- YOUR INSTRUCTIONS -
Wherever the word "Fermi" appears in the entries, copy the whole line.
--
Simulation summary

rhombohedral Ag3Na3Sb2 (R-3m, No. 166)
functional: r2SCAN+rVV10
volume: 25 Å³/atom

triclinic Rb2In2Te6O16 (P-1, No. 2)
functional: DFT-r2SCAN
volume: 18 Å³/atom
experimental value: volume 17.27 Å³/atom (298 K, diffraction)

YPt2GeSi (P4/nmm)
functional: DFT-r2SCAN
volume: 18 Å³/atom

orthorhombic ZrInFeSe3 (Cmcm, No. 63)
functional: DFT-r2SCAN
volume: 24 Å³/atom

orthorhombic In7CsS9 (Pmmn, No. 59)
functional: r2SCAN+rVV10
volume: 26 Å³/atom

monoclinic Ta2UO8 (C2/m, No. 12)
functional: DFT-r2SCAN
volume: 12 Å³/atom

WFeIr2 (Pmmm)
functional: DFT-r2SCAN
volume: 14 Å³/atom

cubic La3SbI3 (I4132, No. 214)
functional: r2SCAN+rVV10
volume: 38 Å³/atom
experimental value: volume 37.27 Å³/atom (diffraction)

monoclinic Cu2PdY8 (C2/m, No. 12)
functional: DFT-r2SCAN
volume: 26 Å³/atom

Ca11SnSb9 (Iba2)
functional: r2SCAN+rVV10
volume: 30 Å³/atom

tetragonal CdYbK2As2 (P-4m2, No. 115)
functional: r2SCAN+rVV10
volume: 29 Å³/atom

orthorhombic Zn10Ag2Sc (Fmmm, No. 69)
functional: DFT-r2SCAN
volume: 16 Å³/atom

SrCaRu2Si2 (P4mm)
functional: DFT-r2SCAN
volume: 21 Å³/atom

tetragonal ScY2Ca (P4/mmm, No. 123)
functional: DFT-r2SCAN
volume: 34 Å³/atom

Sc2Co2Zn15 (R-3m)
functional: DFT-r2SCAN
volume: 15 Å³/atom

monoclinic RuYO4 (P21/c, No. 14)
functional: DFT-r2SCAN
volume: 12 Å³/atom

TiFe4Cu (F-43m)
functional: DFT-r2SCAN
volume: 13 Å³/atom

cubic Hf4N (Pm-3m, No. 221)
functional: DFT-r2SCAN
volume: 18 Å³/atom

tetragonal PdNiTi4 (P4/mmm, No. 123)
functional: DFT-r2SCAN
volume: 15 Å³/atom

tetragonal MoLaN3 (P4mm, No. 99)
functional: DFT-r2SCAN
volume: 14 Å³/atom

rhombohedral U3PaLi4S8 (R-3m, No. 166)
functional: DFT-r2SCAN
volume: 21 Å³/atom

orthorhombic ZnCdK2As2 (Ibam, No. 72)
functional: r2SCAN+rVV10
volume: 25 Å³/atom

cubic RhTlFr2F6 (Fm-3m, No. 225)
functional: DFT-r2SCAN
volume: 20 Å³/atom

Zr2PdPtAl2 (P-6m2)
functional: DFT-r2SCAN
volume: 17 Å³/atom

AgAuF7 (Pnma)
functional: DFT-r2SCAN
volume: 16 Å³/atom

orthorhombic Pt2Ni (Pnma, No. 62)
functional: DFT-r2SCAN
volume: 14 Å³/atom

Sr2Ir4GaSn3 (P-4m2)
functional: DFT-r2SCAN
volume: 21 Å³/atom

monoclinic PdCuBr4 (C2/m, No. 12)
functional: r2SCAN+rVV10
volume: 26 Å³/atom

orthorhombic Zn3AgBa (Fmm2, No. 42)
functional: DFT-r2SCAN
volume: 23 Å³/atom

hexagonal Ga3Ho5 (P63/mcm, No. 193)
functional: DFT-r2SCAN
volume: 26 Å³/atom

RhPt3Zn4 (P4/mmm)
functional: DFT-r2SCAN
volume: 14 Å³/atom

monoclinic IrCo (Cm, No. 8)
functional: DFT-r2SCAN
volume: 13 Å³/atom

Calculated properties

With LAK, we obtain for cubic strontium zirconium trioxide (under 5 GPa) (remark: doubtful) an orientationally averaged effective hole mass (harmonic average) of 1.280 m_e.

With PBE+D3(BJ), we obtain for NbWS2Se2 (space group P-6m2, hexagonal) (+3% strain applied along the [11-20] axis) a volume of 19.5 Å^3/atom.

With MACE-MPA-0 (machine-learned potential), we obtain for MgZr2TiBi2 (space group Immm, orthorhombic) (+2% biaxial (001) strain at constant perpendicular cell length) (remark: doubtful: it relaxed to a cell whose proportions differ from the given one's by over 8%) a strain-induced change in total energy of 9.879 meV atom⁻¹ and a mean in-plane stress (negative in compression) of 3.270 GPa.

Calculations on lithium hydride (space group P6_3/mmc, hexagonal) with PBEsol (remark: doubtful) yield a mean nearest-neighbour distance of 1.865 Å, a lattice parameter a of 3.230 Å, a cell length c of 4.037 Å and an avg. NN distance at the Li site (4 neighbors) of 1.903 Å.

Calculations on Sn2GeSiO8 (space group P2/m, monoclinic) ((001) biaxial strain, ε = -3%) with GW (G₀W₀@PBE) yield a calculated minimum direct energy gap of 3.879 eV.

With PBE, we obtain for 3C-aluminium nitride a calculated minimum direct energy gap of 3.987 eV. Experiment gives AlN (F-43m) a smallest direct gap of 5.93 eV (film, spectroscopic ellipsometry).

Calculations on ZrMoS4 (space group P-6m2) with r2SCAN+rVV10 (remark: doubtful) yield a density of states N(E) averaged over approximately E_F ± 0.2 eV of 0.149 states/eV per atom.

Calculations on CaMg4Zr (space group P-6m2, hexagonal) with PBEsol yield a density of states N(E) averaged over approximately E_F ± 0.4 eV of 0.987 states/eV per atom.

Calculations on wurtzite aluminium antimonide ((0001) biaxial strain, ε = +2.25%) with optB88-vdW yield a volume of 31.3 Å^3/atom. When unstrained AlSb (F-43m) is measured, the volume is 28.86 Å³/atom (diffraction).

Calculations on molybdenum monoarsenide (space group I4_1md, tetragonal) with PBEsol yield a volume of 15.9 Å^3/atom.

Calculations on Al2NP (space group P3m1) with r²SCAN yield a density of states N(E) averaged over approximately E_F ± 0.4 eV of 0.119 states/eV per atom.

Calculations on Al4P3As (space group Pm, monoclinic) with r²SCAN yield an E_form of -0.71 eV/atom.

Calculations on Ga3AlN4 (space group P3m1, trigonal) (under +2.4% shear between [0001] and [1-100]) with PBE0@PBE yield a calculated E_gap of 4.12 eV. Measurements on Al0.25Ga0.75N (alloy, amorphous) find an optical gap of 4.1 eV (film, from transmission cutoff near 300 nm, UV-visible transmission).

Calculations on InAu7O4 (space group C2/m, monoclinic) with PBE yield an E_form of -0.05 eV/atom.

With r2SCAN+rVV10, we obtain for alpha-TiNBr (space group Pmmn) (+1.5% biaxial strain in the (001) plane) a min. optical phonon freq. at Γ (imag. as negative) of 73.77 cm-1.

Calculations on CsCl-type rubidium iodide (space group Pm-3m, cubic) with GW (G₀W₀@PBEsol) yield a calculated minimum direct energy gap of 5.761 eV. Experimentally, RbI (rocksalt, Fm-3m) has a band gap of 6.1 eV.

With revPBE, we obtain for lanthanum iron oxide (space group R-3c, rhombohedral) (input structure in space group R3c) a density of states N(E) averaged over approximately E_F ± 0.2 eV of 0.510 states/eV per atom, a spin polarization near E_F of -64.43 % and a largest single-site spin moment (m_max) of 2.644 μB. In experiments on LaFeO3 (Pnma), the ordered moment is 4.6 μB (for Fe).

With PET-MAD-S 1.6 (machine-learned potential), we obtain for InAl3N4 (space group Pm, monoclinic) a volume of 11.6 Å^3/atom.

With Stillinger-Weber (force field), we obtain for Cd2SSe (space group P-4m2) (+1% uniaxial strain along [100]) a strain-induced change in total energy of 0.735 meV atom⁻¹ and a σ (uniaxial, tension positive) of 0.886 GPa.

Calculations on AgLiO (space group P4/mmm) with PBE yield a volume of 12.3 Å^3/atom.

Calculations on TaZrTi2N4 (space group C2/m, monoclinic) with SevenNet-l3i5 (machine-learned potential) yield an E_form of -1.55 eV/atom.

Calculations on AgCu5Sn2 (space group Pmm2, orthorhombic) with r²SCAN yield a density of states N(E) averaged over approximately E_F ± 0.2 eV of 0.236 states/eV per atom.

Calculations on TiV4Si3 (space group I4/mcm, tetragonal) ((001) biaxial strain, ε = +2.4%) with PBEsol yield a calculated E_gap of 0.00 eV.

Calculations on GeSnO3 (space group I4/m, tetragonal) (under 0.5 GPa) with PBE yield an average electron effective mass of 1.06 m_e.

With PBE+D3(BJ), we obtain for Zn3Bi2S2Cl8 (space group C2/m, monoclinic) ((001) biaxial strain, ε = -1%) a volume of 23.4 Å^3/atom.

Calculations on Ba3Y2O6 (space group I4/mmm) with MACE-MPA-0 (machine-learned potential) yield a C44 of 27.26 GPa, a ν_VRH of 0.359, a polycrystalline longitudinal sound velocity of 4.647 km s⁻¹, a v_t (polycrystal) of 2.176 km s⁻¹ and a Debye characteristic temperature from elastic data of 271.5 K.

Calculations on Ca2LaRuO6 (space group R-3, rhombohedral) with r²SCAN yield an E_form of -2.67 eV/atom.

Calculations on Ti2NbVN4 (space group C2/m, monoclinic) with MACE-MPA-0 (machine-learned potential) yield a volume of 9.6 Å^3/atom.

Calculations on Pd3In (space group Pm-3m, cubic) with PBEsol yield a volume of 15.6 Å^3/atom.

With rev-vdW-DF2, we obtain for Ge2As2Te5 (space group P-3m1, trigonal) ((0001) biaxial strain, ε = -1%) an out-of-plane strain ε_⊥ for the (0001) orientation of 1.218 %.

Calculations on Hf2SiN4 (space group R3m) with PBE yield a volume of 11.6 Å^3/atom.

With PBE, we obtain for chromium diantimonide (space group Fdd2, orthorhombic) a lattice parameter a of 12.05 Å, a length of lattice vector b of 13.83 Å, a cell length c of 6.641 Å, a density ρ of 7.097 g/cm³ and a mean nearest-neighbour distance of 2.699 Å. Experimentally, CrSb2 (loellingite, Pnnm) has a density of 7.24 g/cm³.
--
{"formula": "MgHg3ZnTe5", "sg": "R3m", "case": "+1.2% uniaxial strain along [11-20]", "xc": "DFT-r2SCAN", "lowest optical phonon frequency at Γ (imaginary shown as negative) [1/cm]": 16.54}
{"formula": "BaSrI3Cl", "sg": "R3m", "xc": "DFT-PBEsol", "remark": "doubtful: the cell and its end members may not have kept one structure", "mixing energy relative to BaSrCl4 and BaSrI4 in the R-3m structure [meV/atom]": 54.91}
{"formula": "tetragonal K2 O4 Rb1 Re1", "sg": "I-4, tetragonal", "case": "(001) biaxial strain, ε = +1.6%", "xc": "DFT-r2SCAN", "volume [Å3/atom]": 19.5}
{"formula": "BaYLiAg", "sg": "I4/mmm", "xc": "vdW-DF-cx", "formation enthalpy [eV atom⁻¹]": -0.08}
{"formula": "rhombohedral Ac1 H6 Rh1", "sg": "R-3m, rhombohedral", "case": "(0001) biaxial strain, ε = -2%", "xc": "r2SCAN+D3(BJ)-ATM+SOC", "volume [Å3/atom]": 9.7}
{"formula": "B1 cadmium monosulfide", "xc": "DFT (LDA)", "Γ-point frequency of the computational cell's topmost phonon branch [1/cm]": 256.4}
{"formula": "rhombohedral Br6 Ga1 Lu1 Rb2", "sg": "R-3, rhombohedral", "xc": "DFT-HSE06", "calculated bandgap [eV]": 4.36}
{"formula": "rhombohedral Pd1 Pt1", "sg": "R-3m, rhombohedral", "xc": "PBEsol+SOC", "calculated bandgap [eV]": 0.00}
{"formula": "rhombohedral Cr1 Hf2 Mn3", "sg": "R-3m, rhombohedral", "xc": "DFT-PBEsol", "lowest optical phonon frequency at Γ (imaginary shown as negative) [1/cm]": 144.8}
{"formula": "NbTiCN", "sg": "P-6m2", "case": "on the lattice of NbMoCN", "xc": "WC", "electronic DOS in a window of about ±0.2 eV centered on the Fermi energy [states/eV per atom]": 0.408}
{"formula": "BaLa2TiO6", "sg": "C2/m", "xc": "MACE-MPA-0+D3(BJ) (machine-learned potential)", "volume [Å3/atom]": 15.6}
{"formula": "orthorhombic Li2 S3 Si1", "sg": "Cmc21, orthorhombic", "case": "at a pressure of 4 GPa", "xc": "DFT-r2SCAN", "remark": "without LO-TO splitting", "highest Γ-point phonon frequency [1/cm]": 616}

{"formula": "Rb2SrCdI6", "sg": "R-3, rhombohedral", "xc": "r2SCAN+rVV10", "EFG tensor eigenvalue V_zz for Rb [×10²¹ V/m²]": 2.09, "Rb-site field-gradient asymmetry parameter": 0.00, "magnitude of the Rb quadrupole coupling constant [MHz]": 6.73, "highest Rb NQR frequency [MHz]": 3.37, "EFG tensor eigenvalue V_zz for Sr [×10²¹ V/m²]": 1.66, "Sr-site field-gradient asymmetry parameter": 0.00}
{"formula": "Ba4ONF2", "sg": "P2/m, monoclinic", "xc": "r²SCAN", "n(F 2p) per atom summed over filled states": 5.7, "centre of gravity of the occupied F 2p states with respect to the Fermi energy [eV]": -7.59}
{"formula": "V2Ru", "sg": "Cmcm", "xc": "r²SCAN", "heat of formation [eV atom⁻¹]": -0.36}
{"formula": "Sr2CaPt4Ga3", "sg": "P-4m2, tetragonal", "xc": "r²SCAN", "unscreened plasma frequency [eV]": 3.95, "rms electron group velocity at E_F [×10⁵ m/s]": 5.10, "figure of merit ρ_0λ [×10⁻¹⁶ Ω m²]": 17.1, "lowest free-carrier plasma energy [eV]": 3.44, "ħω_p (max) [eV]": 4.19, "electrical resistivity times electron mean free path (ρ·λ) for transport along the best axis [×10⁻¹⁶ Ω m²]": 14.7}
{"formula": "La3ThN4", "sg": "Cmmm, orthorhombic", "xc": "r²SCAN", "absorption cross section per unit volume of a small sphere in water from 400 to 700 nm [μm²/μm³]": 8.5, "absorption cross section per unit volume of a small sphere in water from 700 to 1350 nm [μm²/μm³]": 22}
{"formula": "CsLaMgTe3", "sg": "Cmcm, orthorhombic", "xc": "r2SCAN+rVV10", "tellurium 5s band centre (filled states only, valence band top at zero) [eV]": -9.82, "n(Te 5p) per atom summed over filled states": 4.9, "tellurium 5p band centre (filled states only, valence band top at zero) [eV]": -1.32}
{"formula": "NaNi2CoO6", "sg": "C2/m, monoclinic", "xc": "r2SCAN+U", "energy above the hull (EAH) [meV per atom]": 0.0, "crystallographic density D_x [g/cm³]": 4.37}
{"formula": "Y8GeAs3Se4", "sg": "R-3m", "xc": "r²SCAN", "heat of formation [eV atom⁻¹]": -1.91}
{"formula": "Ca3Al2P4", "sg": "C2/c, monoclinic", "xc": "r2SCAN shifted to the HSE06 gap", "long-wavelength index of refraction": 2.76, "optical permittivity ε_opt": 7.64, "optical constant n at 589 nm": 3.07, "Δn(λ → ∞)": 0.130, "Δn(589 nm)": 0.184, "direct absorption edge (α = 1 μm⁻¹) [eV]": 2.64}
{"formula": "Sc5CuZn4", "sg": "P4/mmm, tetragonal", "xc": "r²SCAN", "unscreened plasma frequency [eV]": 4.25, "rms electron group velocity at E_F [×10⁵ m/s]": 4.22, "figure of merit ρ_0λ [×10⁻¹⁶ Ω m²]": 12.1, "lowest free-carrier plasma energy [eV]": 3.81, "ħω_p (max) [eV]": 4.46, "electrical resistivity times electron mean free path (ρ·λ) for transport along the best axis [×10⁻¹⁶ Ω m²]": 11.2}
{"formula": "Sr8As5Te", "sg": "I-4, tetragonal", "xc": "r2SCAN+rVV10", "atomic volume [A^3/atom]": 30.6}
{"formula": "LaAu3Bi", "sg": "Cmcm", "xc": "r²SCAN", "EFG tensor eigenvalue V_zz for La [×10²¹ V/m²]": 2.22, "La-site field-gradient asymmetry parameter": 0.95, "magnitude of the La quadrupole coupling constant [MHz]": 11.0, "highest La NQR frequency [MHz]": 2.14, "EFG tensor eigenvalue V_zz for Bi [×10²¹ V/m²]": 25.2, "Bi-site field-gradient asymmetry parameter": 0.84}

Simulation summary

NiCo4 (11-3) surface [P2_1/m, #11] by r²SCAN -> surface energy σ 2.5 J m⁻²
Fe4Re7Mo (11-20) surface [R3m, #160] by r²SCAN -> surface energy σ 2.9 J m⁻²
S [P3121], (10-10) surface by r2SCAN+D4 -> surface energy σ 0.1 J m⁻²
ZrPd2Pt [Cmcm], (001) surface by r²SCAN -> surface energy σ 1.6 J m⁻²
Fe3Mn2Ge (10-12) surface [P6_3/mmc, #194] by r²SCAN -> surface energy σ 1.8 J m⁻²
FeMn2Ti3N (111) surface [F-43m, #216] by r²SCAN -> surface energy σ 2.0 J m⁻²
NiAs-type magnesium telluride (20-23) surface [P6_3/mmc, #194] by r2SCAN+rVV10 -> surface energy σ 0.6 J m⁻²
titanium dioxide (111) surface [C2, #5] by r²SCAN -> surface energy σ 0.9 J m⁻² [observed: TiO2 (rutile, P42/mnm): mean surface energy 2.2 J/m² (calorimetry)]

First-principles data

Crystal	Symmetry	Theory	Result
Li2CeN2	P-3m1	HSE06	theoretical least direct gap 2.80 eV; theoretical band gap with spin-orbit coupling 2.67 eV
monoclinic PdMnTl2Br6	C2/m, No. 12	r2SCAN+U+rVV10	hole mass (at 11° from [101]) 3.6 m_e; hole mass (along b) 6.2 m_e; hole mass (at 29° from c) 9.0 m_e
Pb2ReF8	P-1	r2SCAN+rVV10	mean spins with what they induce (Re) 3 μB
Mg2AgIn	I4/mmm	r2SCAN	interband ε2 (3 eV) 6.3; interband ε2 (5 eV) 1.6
--
- SOLUTION TO THIS TASK -
{"formula": "NbTiCN", "sg": "P-6m2", "case": "on the lattice of NbMoCN", "xc": "WC", "electronic DOS in a window of about ±0.2 eV centered on the Fermi energy [states/eV per atom]": 0.408}
{"formula": "Ba4ONF2", "sg": "P2/m, monoclinic", "xc": "r²SCAN", "n(F 2p) per atom summed over filled states": 5.7, "centre of gravity of the occupied F 2p states with respect to the Fermi energy [eV]": -7.59}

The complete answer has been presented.